| EXCERPT TO READ |
○ ○ ○ ○
The nameless narrator tells the reader that he is only nervous, not mad and that he will relate his story, which will defend his insanity while confessing that he has killed an old man (Poe 1983). He swears that he has killed the old man because he feared the old man's pale blue eye. It was not out of passion or the desire for money. He narrates that, every night, he went to the old man's apartment and secretly watched him while asleep. At daytime, he behaved like everything was all right and normal. This happened for a week. After this time, he decided that he should then kill the old man. He arrived at 8:00 PM in the old man's apartment. But the old man woke up and screamed. The narrator, keeping still, came after the old man who sat, frightened. The narrator says that he could understand the old man's fear as he himself has his share of lonely fears in the night. He says that he heard "a dull pounding," which he interprets as the old man's racing and terrified heartbeat. Apprehensive that a neighbor might hear the loud heartbeats, the narrator attacks and murders the old man. Afterwards, he cuts his body parts apart and then hides them under the floorboards in the bedroom. He took extreme caution not to leave even a drop of blood on the floor. He finished his task at 4:00 AM. He heard knocks on the door. It was the police whom the neighbor had called after hearing the old man's scream. He engages the police officers in a friendly and innocent chat, showing them all over the house without behaving suspiciously. He even takes them to the old man's room, sits down and talks with them right there. The policemen are unsuspecting and find everything normal. The narrator behaves comfortably until he hears a "low, thumping sound." He perceives this to be the heartbeat of the old man, dead and in pieces under the floorboards, where they sit and converse. He turns very frantic and goes into a panic. He turns very scared that the policemen might also hear the low thumping that he hears. The officers continue to chat pleasantly and the narrator interprets this as their mockery of his agony with his conscience. He is driven to the edge of madness and confesses to the murder of the old man. He tells them to rip the floorboards up to find his dismembered body (Poe).

Point-of-View - Like Poe's other narrators, this one speaks in the first-person angle and provides incredible accounts. He controls the narrative and the story is seen by readers only through his eyes. But his meticulous description of his sick actions gives his insanity away, despite a strong denial of it. He is unable to slip of his narrative and perceive his own madness.
○ ○ ○ ○
| ABOUT THIS EXERCISE |
Determine whether each of the following statements agrees with the text on the nameless narrator and the old man, replying yes or no and quoting exactly the words that decide the matter: (a) the desire for money led the narrator to kill the old man; (b) the police had been called by the neighbor; (c) the narrator finished the task at 8:00 PM.

| DATA FOR REVIEW |
○ ○ ○ ○
At the r2SCAN level, tetragonal Co-Ir compound CoIr3 (I4/mmm, #139) (remark: doubtful) shows a mean atomic volume of 13.6 Å³/atom.
According to r2SCAN, hexagonal iron palladium sulfide FePdS2 (P-6m2, #187) (uniaxial strain ε = -2% along [0001]) (remark: doubtful) has a mean atomic volume of 15.9 Å³/atom.
According to r2SCAN, orthorhombic Pb3Zn2S2Te3 (Imm2, #44) has a mean atomic volume of 34.0 Å³/atom.
At the PBEsol level, Y4Co2Sn5 (C2/m) (+0.5% biaxial strain in the (010) plane) shows a mean atomic volume of 22.6 Å³/atom.
At the r2SCAN level, cubic chromium bismuth oxide CrBiO3 (Pm-3m, #221) shows a mean atomic volume of 11.4 Å³/atom. Experiment gives CrBiO3 (C2/c) a volume of 11.78 Å³/atom (7 K, diffraction).
According to EAM (force field), orthorhombic Ti-Ta-Co compound TiTaCo (Fmmm, #69) has a mean atomic volume of 15.6 Å³/atom.
At the r2SCAN level, monoclinic ordered InP0.5As0.5 (Pm, #6) ((100)-plane biaxial strain: +1.5%) shows a mean atomic volume of 27.6 Å³/atom.
According to r2SCAN, MgHg5Te6 (P3m1) has a mean atomic volume of 35.3 Å³/atom.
○ ○ ○ ○
| RESPONSE BOX |
(a) No: "It was not out of passion or the desire for money."
(b) Yes: "It was the police whom the neighbor had called after hearing the old man's scream."
(c) No: "He finished his task at 4:00 AM."